FireGuard: A Generalized Microarchitecture for Fine-Grained Security Analysis on OoO Superscalar Cores

TL;DR

FireGuard delivers a practical microarchitecture for fine-grained instruction analysis on OoO superscalar cores by introducing a buffer-free data-forwarding channel, a superscalar event filter, and a broadcast-free mapper. The system supports end-to-end analysis via guardian kernels running on $\upmu$-cores or hardware accelerators and features an ISA/programming model built around FIFO-based interactions on a RISC-V Rocket core. Evaluation across real cores and commercial-like SoCs demonstrates low overheads for common safeguards (e.g., PMC and shadow stack) and competitive detection latencies, with scalable performance as more $\upmu$-cores are added. Feasibility analyses indicate FireGuard can be integrated into modern CPUs with less than $1\%$ area overhead per core, suggesting practical deployment potential for dynamic in-core security analysis. Overall, FireGuard shows that comprehensive, fine-grained hardware-assisted security analysis is feasible and scalable in contemporary processor architectures.

Abstract

High-performance security guarantees rely on hardware support. Generic programmable support for fine-grained instruction analysis has gained broad interest in the literature as a fundamental building block for the security of future processors. Yet, implementation in real out-of-order (OoO) superscalar processors presents tough challenges that cannot be explored in highly abstract simulators. We detail the challenges of implementing complex programmable pathways without critical paths or contention. We then introduce FireGuard, the first implementation of fine-grained instruction analysis on a real OoO superscalar processor. We establish an end-to-end system, including microarchitecture, SoC, ISA and programming model. Experiments show that our solution simultaneously ensures both security and performance of the system, with parallel scalability. We examine the feasibility of building FireGuard into modern SoCs: Apple's M1-Pro, Huawei's Kirin-960, and Intel's i7-12700F, where less than 1% silicon area is introduced.
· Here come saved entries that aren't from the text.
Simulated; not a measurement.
{"formula": "NiIrCu2", "space_group": "C2/m", "property": "optical response and colour of a metal", "method": {"name": "r²SCAN", "program": "dft", "known_error": "In our tests on 21 metals, its reflectance near 633 nm missed the measured one by 4 percentage points in the median, but by 19 to 28 in copper, TiN and AuAl₂, and in an earlier test by 38 in VN."}, "notes": ["The spectrum is that of independent particles, without local fields or spin–orbit coupling. The free electrons' damping isn't calculated, but taken as 0.1 eV. The transitions between bands are smeared by 0.1 eV, and their lifetimes, which would smooth peaks and dips, are left out.", "A reflectance is a flat surface's at normal incidence, and the colour is that of its mirror reflection in daylight. They and ε are means over polarisations. The film is free-standing and has that mean ε, and the sunlight is AM1.5G. The sphere is far smaller than the wavelength, and a value for a range is a mean over photon energy.", "r²SCAN puts the filled d bands of Cu too high, so any transitions from them begin too low, in a true metal by some tenths of an eV.", "The lowest plasmon is taken as the first energy at which ε₁ rises through zero with an ε₂ under 2, or under 5 if that zero is sharp. The strongest peak of energy loss can lie far higher. Over 8 eV ε₁ often grazes zero, so the plasmon can be many eV wide, and another zero could have counted. Its energy hasn't been tested against measurement."], "values": {"unscreened_plasma_energy_of_free_electrons_eV": 5.15, "least_unscreened_plasma_energy_over_polarisations_eV": 3.13, "polarisation_of_plasmon_and_onset": "in the direction in which the crystal conducts best", "lowest_plasmon_eV": 16.53, "interband_onset_eV": null, "reflectance_percent": {"450 nm": 61, "550 nm": 65, "633 nm": 66, "650 nm": 67}, "permittivity_at_633_nm": {"ε1": -11, "ε2": 23}, "interband_ε2": {"0.5 eV": 100, "0.75 eV": 79, "1 eV": 57, "1.25 eV": 45, "1.5 eV": 34, "2 eV": 23, "3 eV": 13, "5 eV": 5.3}, "plasmonic_quality_−ε1/ε2_at_633_nm": 0.48, "colour_CIELAB": {"L*": 84, "a*": 0, "b*": 3, "C*": 3}, "sunlight_absorbed_by_an_opaque_piece_percent": 30, "daylight_through_a_10_nm_film_percent": 19, "width_of_hyperbolic_range_eV": 0.0, "absorption_of_a_small_sphere_in_water_um2_per_um3": {"400 to 700 nm": 14, "700 to 1350 nm": 3.2}, "mean_interband_ε2_from_800_to_2500_nm": 61}, "structure": {"cell": {"a": 8.603, "b": 2.564, "c": 4.439, "beta": 100.91}, "sites": [["Ni", "2a", 0, 0, 0], ["Ir", "2d", 0, 0.5, 0.5], ["Cu", "4i", 0.2523, 0, 0.7569]], "relaxed_in": "r²SCAN", "starting_structure": "a calculated one from the Alexandria database"}, "ground_state": {"method": "r²SCAN", "program": "dft", "energy_above_hull_meV_per_atom": 70, "magnetic_order": "none"}, "notes_on_the_results": {"notes": ["The free electrons' plasma energy is 5.15 eV (6.6 along b, 5.2 along c and 3.1 perpendicular to the bc plane). The plasmon is given for light polarised in the direction in which the crystal conducts best. That polarisation's ε₁ first rises through zero at 10.60 eV, but with an ε₂ of 2.5 that is too damped to count as a plasmon. With such a loss a zero counts only if its width is under a fifth of its energy, and this one's width is 9.06 eV. The lowest zero that is sharp, or has little loss, is the plasmon at 16.53 eV.", "For light polarised in the direction in which the crystal conducts best, the ε₂ of the transitions between bands is already over 1 at 0.3 eV, the lowest energy that is looked at, so no onset is given. A clear window, in which it stays under 1 just above the plasmon, is looked for only where the plasmon lies under 5 eV.", "At 633 nm, depending on the polarisation, the reflectance runs from 63 to 68%, a contrast of 5 points.", "The absorption of a small sphere of it in water has no strong, clear peak between 0.5 and 5 eV, but rises to 93 μm² per μm³ by 5 eV. The sphere's plasmon needs ε₁ near −3.5 and a small ε₂.", "From 5.50 eV to 6.79 eV, ε₁ is negative for one polarisation and positive for another, and that is the widest of several such stretches. But to count as hyperbolic it has to be larger in size than ε₂ in both, and no such range is 0.05 eV wide. Within that stretch it comes nearest at 6.60 eV, where ε is −1.4 + 5.0i nearly perpendicular to the bc plane and 1.0 + 5.6i at 6° from c."]}, "run_times": {"this_property": ["r²SCAN single point with independent-particle optics (4 atoms, 1,250 k-points, 65 bands, k·p interpolation between the k-points): 2.4 min on 4 vCPUs (AMD EPYC)."]}}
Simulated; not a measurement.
{"formula": "Y4CoAl", "space_group": "F-43m", "property": "orbital make-up of the electronic states", "method": {"name": "r²SCAN, with Löwdin's projections of the states", "program": "our DFT code", "known_error": "In our tests on 61 crystals, our DFT code and VASP agreed within 0.05 eV on a centre and 1 point on a share nine times in ten, but another choice of orbitals often changes a share by 10 to 60% of itself, and typically moves a centre by 0.1 eV, or by 0.3 for an early metal's d and 0.7 for a metal's p."}, "notes": ["Our DFT code projects the states on free atoms' orbitals, made orthogonal by Löwdin's method, and our own script averages over energy, so counts and shares are approximate.", "A shell's centre is the mean energy of the middle 80% of its filled states, over all its element's atoms, and its marks are the means around their 10% and 90% points. Its count includes its share of the bonds, so a formally empty shell has one too.", "Energies are from the Fermi level, and states are counted down to −12 eV, or −17 for Y 4d and Al 3p. A shell may have gaps between its marks, so its centre is a mean and needn't be a level. Weight in a distant band can pull a mark far out, and the centre too.", "Densities of states are of both spins, and are converged to about 5%, except beside narrow peaks and in dips. Those at the Fermi level are averaged over about 0.1 eV, so beside a steep edge they take in its tail.", "The rest of the states lies in shells that aren't named, such as most elements' outer s, or in no orbital, as between the atoms. Most metals' empty p shells aren't projected on, so their neighbours' counts and shares take in part of that weight.", "The d shell of Y is wide enough to take in part of the neighbours' states, so its weight in the filled states and at the Fermi level can be too high.", "The remaining notes are on the crystal's structure and ground state.", "r²SCAN puts the magnetic metals Cr, Fe and Co too low in energy beside many of their compounds, so one that has been made can seem unstable, most of all where that element is among its competing phases.", "r²SCAN can give a metal moments that are too large, or that the real one lacks, and can choose the wrong order."], "caution": "The crystal's structure or ground state is in some doubt; see the notes after the results.", "structure": {"cell": {"a": 13.371}, "sites": [["Y", "16e", 0.0999, 0.0999, 0.0999], ["Y", "24f", 0.3109, 0, 0], ["Y", "24g", 0.5585, 0.25, 0.25], ["Co", "16e", 0.8907, 0.8907, 0.8907], ["Al", "16e", 0.327, 0.327, 0.327]], "relaxed_in": "r²SCAN", "starting_structure": "a calculated one from the Open Quantum Materials Database"}, "values": {"filled_shells": {"Y 4d": {"electrons_per_atom": 2.1, "centre_eV": -1.37, "lower_mark_eV": -3.0, "upper_mark_eV": -0.3}, "Co 3d": {"electrons_per_atom": 8.0, "centre_eV": -1.49, "lower_mark_eV": -2.1, "upper_mark_eV": -0.7}, "Al 3p": {"electrons_per_atom": 2.4, "centre_eV": -2.13, "lower_mark_eV": -5.1, "upper_mark_eV": -0.5}}, "states_at_the_fermi_level_per_eV_per_atom": 0.58, "mean_states_per_eV_per_atom_in_ranges_from_the_fermi_level": {"−1.5 to 0 eV": 1.16, "−0.3 to 0 eV": 0.71, "0 to 0.3 eV": 0.71, "0 to 1.5 eV": 0.95}, "shares_at_the_fermi_level_percent": {"Y 4d": 66, "Al 3p": 9, "Co 3d": 9, "the rest": 16}, "states_at_the_fermi_level_per_eV_per_atom_of_its_element": {"Y 4d": 0.57, "Co 3d": 0.31, "Al 3p": 0.31}}, "ground_state": {"method": "r²SCAN", "program": "our DFT code", "energy_above_hull_meV_per_atom": 16, "magnetic_order": "ferrimagnetic", "kind_of_order_is_decided_in_this_method": false}, "notes_on_the_results": {"notes": ["Within 1.5 eV of the Fermi level the density of states, per eV and atom and averaged over about 0.1 eV, is highest (1.83) at −1.35 eV. It stays above half of that from −2.23 to −0.23 eV, which reaches beyond those 1.5 eV. Within 1.5 eV of the Fermi level it is lowest (0.57) at +0.05 eV.", "The remaining notes are on the crystal's structure and ground state.", "The magnetic order is undecided, since the lowest states are too close to rank with confidence."]}, "run_times": {"this_property": ["Our DFT code, r²SCAN single point with density of states (24 atoms, 5×5×5 k-mesh, 9×9×9 k-mesh for the density of states, spin-polarised): 3.3 min on 16 vCPUs (Intel Xeon)."]}}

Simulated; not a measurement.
{"formula": "NdIr2", "space_group": "Fd-3m", "property": "orbital make-up of the electronic states", "method": {"name": "r²SCAN, with Löwdin's projections of the states", "program": "our DFT code", "known_error": "In our tests on 61 crystals, our DFT code and VASP agreed within 0.05 eV on a centre and 1 point on a share nine times in ten, but another choice of orbitals often changes a share by 10 to 60% of itself, and typically moves a centre by 0.1 eV, or by 0.3 for an early metal's d and 0.7 for a metal's p."}, "notes": ["Our DFT code projects the states on free atoms' orbitals, made orthogonal by Löwdin's method, and our own script averages over energy, so counts and shares are approximate.", "A shell's centre is the mean energy of the middle 80% of its filled states, over all its element's atoms, and its marks are the means around their 10% and 90% points. Its count includes its share of the bonds, so a formally empty shell has one too.", "Energies are from the Fermi level, and states are counted down to −12 eV, or −17 for Nd 5d. A shell may have gaps between its marks, so its centre is a mean and needn't be a level. Weight in a distant band can pull a mark far out, and the centre too.", "Densities of states are of both spins, and are converged to about 5%, except beside narrow peaks and in dips. Those at the Fermi level are averaged over about 0.1 eV, so beside a steep edge they take in its tail.", "The rest of the states lies in shells that aren't named, such as most elements' outer s, or in no orbital, as between the atoms. Most metals' empty p shells aren't projected on, so their neighbours' counts and shares take in part of that weight.", "The d shell of Nd is wide enough to take in part of the neighbours' states, so its weight in the filled states and at the Fermi level can be too high.", "These states are calculated without spin–orbit coupling, which would split Ir 5d.", "The remaining notes are on the crystal's structure and ground state.", "Nd is calculated as trivalent, with its 4f electrons held in the core, so their moment and levels are left out. Its PAW file is pslibrary's, regenerated with an added f projector that was set by agreement with VASP.", "The ground state's values with spin–orbit coupling are our DFT code's without it, plus the changes that VASP finds in r²SCAN, since our DFT code can't add it with our PAW files that hold 4f electrons in the core."], "values": {"filled_shells": {"Nd 5d": {"electrons_per_atom": 2.3, "centre_eV": -2.96, "lower_mark_eV": -5.4, "upper_mark_eV": -0.8}, "Ir 5d": {"electrons_per_atom": 7.9, "centre_eV": -2.8, "lower_mark_eV": -5.0, "upper_mark_eV": -0.6}}, "states_at_the_fermi_level_per_eV_per_atom": 0.4, "mean_states_per_eV_per_atom_in_ranges_from_the_fermi_level": {"−1.5 to 0 eV": 1.11, "−0.3 to 0 eV": 1.06, "0 to 0.3 eV": 0.41, "0 to 1.5 eV": 0.58}, "shares_at_the_fermi_level_percent": {"Ir 5d": 68, "Nd 5d": 24, "the rest": 8}, "states_at_the_fermi_level_per_eV_per_atom_of_its_element": {"Nd 5d": 0.29, "Ir 5d": 0.4}}, "structure": {"origin_choice": 2, "cell": {"a": 7.648}, "sites": [["Nd", "8a", 0.125, 0.125, 0.125], ["Ir", "16d", 0.5, 0.5, 0.5]], "relaxed_in": "r²SCAN", "starting_structure": "a measured one from the Crystallography Open Database"}, "ground_state": {"method": "r²SCAN", "program": "our DFT code", "energy_above_hull_meV_per_atom": 0, "magnetic_order_without_4f_moments": "none"}, "notes_on_the_results": {"notes": ["Within 1.5 eV of the Fermi level the density of states, per eV and atom and averaged over about 0.1 eV, is highest (1.81) at −1.05 eV. It stays above half of that from −1.33 to −0.68 eV. Within 1.5 eV of the Fermi level it is lowest (0.33) at +0.05 eV.", "The remaining notes are on the crystal's structure and ground state.", "Spin–orbit coupling takes the ground state's density of states at the Fermi level from 0.40 to 0.54 per eV per atom."]}, "run_times": {"this_property": ["Our DFT code, r²SCAN single point with density of states (6 atoms, 8×8×8 k-mesh, 15×15×15 k-mesh for the density of states): 21 s on 4 vCPUs (AMD EPYC)."]}}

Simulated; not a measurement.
{"formula": "LiCuZrSeS2", "space_group": "Cmcm", "property": "relaxed structure and formation energy", "method": {"name": "r²SCAN", "program": "dft", "known_error": "On compounds other than oxides and halides in our tests, it missed measured formation enthalpies by 0.06 eV per atom and volumes by 1.6% on average. Its competing phases and elements may have used any of our builds. Put on one zero, their energies agreed within 0.13 meV per atom in nine of ten, but about one magnetic run in fifty ended in another state."}, "notes": ["A learned potential took the relaxation's first steps, and DFT finished it. No distortion of lower symmetry was looked for, except any that an order of spins or orbitals brings, so the crystal may be unstable against one.", "The hull is built from a list of measured and predicted phases of these elements, in the same method. Most of those were relaxed by a learned potential and then loosely by DFT, which in a few left the potential's cell as it was.", "In our tests the cohesive energies of 22 transition metals missed by 0.4 eV per atom on average, and a compound carries its elements' errors in proportion.", "Our list of phases has no other structure of this formula, so none was compared.", "r²SCAN puts Cu's and Ag's filled d levels too high, so such a compound's gap is typically 0.6 to 1.1 eV too narrow, and can close."], "caution": "Some of these results are doubtful; see the notes after them.", "structure": {"cell": {"a": 3.68, "b": 12.562, "c": 9.985}, "sites": [["Li", "4c", 0, 0.2232, 0.25], ["Cu", "4c", 0, 0.525, 0.25], ["Zr", "4a", 0, 0, 0], ["Se", "4c", 0, 0.8998, 0.25], ["S", "8f", 0, 0.3678, 0.5691]], "relaxed_in": "r²SCAN", "before_relaxation": {"source": "a calculated one from the Open Quantum Materials Database", "space_group": "Cmcm", "cell": {"a": 3.663, "b": 12.551, "c": 9.939}, "sites": [["Li", "4c", 0, 0.2135, 0.25], ["Cu", "4c", 0, 0.5235, 0.25], ["Zr", "4a", 0, 0, 0], ["Se", "4c", 0, 0.8956, 0.25], ["S", "8f", 0, 0.3657, 0.5693]]}}, "values": {"formation_energy_eV_per_atom": -1.306, "energy_above_hull_meV_per_atom": 30, "cohesive_energy_eV_per_atom": 4.57, "band_gap_eV": 0.45, "gap_is_direct": true, "least_direct_gap_eV": 0.45, "density_g_per_cm3": 4.39, "volume_Å3_per_atom": 19.23, "magnetic_order": "none", "dimensions_of_bonding": 3, "is_polar": false, "nearest_neighbours_Å": {"Cu–S": 2.25, "Cu–Se": 2.42, "Zr–S": 2.57, "Li–S": 2.82}, "neighbours": {"Li": "4 S at 2.82 Å and 2 Se at 2.88 Å [LiS₄Se₂ trigonal prism]", "Cu": "2 S at 2.25 Å, 2 Se at 2.42 Å, 2 Li at 3.10 Å and 4 Zr at 3.12 Å [CuS₂Se₂ tetrahedron, angles 99 to 113°]", "Zr": "4 S at 2.57 Å, 2 Se at 2.80 Å and 4 Cu at 3.12 Å [ZrS₄Se₂ octahedron]", "Se": "2 Cu at 2.42 Å (99° apart), 2 Zr at 2.80 Å and 2 Li at 2.88 Å", "S": "1 Cu at 2.25 Å, 2 Zr at 2.57 Å and 2 Li at 2.82 Å"}, "shortest_distances_of_other_pairs_Å": {"Li–Li": 3.68, "Cu–Cu": 3.68, "Zr–Zr": 3.68, "Li–Zr": 3.75}, "lowest_mixture_of_other_formulas": [{"formula": "Li2ZrS3", "space_group": "C2/m", "share_of_atoms": 0.5, "formation_energy_eV_per_atom": -1.732, "structure_is_by_analogy": true}, {"formula": "Cu2ZrSe2S", "space_group": "C2/m", "share_of_atoms": 0.5, "formation_energy_eV_per_atom": -0.941, "structure_is_from": "OQMD"}], "energy_above_that_mixture_meV_per_atom": 30}, "notes_on_the_results": {"notes": ["With a gap as narrow as this crystal's, r²SCAN can put the wrong valley lowest, as it does in Ge.", "Through its 2 Se and 4 S, Li shares faces with 2 Li, edges with 3 Cu and 2 Zr, and corners with 2 Cu and 8 Zr. Through its 2 Se and 2 S, Cu shares edges with 3 Li and 4 Zr, and corners with 2 Li and 2 Cu (Cu–Se–Cu 99°). Through its 2 Se and 4 S, Zr shares edges with 2 Li, 4 Cu and 2 Zr, and corners with 8 Li and 2 Zr (Zr–Se–Zr 126°).", "The formation energy is relative to bcc Li, fcc Cu, ω-Zr (lower in r²SCAN than its usual form), trigonal Se and orthorhombic S₈.", "No moments survive from a start with parallel spins.", "The band gap is direct, at the zone-boundary point k = (0, 1, 0). Here k is in the reciprocal axes of the conventional cell."]}, "run_times": {"relaxation_and_ground_state": ["The learned potential PET-MAD, first guess at the structure, which DFT may not use (12 atoms): 12 s on 4 vCPUs (Intel Xeon).", "r²SCAN single point, 2 runs (12 atoms): 15 s (48 k-points, spin-polarised) and 15 s (192 k-points) on 4 vCPUs (Intel Xeon).", "r²SCAN relaxation, 2 runs (12 atoms): 7 s (160 k-points, 2 steps) and 12 s (96 k-points, 7 steps) on 16 vCPUs (Intel Xeon).", "r²SCAN single point with band energies (12 atoms, 120 k-points, bands at 131 k-points): 6 s on 16 vCPUs (AMD EPYC).", "r²SCAN single point with band energies (12 atoms, 120 k-points, bands at 14 k-points): 19 s on 4 vCPUs (Intel Xeon).", "Together these used 11 vCPU-minutes."]}}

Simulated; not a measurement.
{"formula": "UNi2", "space_group": "P6_3/mmc", "property": "optical response and colour of a metal", "method": {"name": "r²SCAN", "program": "dft", "known_error": "In our tests on 21 metals, its reflectance near 633 nm missed the measured one by 4 percentage points in the median, but by 19 to 28 in copper, TiN and AuAl₂, and in an earlier test by 38 in VN."}, "notes": ["The spectrum is that of independent particles, without local fields or spin–orbit coupling. The free electrons' damping isn't calculated, but taken as 0.1 eV. The transitions between bands are smeared by 0.1 eV, and their lifetimes, which would smooth peaks and dips, are left out.", "A reflectance is a flat surface's at normal incidence, and the colour is that of its mirror reflection in daylight. They and ε are means over polarisations. The film is free-standing and has that mean ε, and the sunlight is AM1.5G. The sphere is far smaller than the wavelength, and a value for a range is a mean over photon energy.", "These are the figures of the magnetic order that is given, and can change much with that order. The plasma energy and colour can be far off if the moments are false. Correlation, which makes the electrons of a narrow f band heavier, is left out, so the real plasma energies are probably lower. Its magnetic order, with its orbitals, has less symmetry than the structure, and so adds to any difference between polarisations. Domains, or warmth, would average that part out. r²SCAN misplaces the f levels of uranium, so the transitions from or to them are unreliable.", "The lowest plasmon is taken as the first energy at which ε₁ rises through zero with an ε₂ under 2, or under 5 if that zero is sharp. The strongest peak of energy loss can lie far higher. Over 8 eV ε₁ often grazes zero, so the plasmon can be many eV wide, and another zero could have counted. Its energy hasn't been tested against measurement.", "The remaining notes are on the crystal's structure and ground state.", "A partly filled 5f shell has several states in r²SCAN, and a calculation can end in one that is up to 0.1 eV per atom above the lowest, with another gap and another ranking of the magnetic orders. In our tests, r²SCAN's volumes for metals with moments on uranium ran from 4% too small to 7% too large.", "DFT can miss strong correlation in the 5f bands of uranium, so the real states at the Fermi level may be quite different.", "r²SCAN can give a metal moments that are too large, or that the real one lacks, and can choose the wrong order."], "caution": "The crystal's structure or ground state is in some doubt; see the notes after the results.", "structure": {"cell": {"a": 4.897, "c": 8.248}, "sites": [["U", "4f", "1/3", "2/3", 0.0569], ["Ni", "2a", 0, 0, 0], ["Ni", "6h", 0.8354, 0.6708, 0.25]], "relaxed_in": "r²SCAN", "starting_structure": "a measured one from the Crystallography Open Database"}, "values": {"unscreened_plasma_energy_of_free_electrons_eV": 1.42, "polarisation_of_plasmon_and_onset": "none, as they are those of the mean ε", "lowest_plasmon_eV": 15.25, "interband_onset_eV": null, "reflectance_percent": {"450 nm": 61, "550 nm": 61, "633 nm": 62, "650 nm": 63}, "permittivity_at_633_nm": {"ε1": -1.1, "ε2": 34}, "interband_ε2": {"0.5 eV": 92, "0.75 eV": 81, "1 eV": 69, "1.25 eV": 56, "1.5 eV": 45, "2 eV": 34, "3 eV": 23, "5 eV": 9.8}, "plasmonic_quality_−ε1/ε2_at_633_nm": 0.03, "colour_CIELAB": {"L*": 83, "a*": 0, "b*": 1, "C*": 1}, "sunlight_absorbed_by_an_opaque_piece_percent": 35, "daylight_through_a_10_nm_film_percent": 13, "width_of_hyperbolic_range_eV": null, "absorption_of_a_small_sphere_in_water_um2_per_um3": {"400 to 700 nm": 9.4, "700 to 1350 nm": 2.9}, "mean_interband_ε2_from_800_to_2500_nm": 67}, "ground_state": {"method": "r²SCAN", "program": "dft", "energy_above_hull_meV_per_atom": 30, "magnetic_order": "antiferromagnetic", "kind_of_order_is_decided_in_this_method": false}, "notes_on_the_results": {"notes": ["With the transitions between bands, the lowest plasmon lies at 15.25 eV, where the mean ε₁ rises through zero and ε₂, with the free electrons' part, is 1.2.", "The mean ε₂ of the transitions between bands is already over 1 at 0.3 eV, the lowest energy that is looked at, so no onset is given. A clear window, in which it stays under 1 just above the plasmon, is looked for only where the plasmon lies under 5 eV.", "The absorption of a small sphere of it in water has no strong, clear peak between 0.5 and 5 eV, but rises to 50 μm² per μm³ by 5 eV. The sphere's plasmon needs ε₁ near −3.5 and a small ε₂.", "From 1.21 eV to 1.85 eV, ε₁ is negative for one polarisation and positive for another, and that is the widest of several such stretches. But to count as hyperbolic it has to be larger in size than ε₂ in both, and no such range is 0.05 eV wide. Within that stretch it comes nearest at 1.64 eV, where ε is 1.9 + 42i across c and −4.5 + 39i along c.", "The order of its spins splits polarisations that the structure makes alike, so its contrast between polarisations and any hyperbolic range may owe something to that order, and aren't given as values.", "The remaining notes are on the crystal's structure and ground state.", "The ground state's moments on uranium are the spins alone, without the orbital moments that spin–orbit coupling brings. The real moments on uranium, and their order, may be quite different, and in many such metals they vanish.", "The magnetic order is undecided, since the lowest states are too close to rank with confidence.", "In its magnetic order, a distortion strains the crystal by up to 0.5% and shifts atoms by up to 0.03 Å, which is averaged out in the structure that is given."]}, "run_times": {"this_property": ["r²SCAN single point with independent-particle optics (48 atoms, 216 k-points, 561 empty bands, k·p interpolation between the k-points, spin-polarised): 12 h on 32 vCPUs (Intel Xeon)."]}}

The Repo. of FireGuard's source code: https://github.com/SEU-ACAL/reproduce-FireGuard-DAC-25.

Figures (11)

• Figure 1: Overview of FireGuard (Mini-F: Mini-Filter; GID: Group Index; HA: Hardware Accelerator; SE: Scheduling Engine): a buffer-free data-forwarding channel extracts the main core's execution events; b a superscalar filter pre-checks extracted events, identifying relevant instructions and selecting channels for analysis; c an allocator associates an SE to each kernel to distribute contents, and d a distributed fabric network transmits contents to the $\mathbf{\upmu}$cores or HAs; e kernels running on $\mu$cores or HAs fetch contents and validate their security.
• Figure 2: Data-forwarding channel, using PRFs as an example (blue lines: data-forwarding paths; red lines: filtering paths; gray lines: control paths; DP_Sel: Data Path Selection): a commit paths from the ROB are hooked, forwarding retired instructions to mini-filters and storing the PRF access addresses in temporary registers; b mini-filters pre-check the forwarded instructions, sending control signals to PRF controllers when PRF data is selected; c the data-forwarding channel preempts the controllers and feeds the addresses temporarily stored; d the read data is routed back for in-depth analysis.
• Figure 3: Microarchitecture of a mini-filter (gray lines: control paths; WR/RD IFC: Write/Read Interface).
• Figure 4: Reordering with 4-width FIFOs. P[x].y: yth packet in FIFO[x].
• Figure 5: Allocator microarchitecture. 3 GIDs and 4 SEs allocate contents to 16 engines (gray lines: control paths).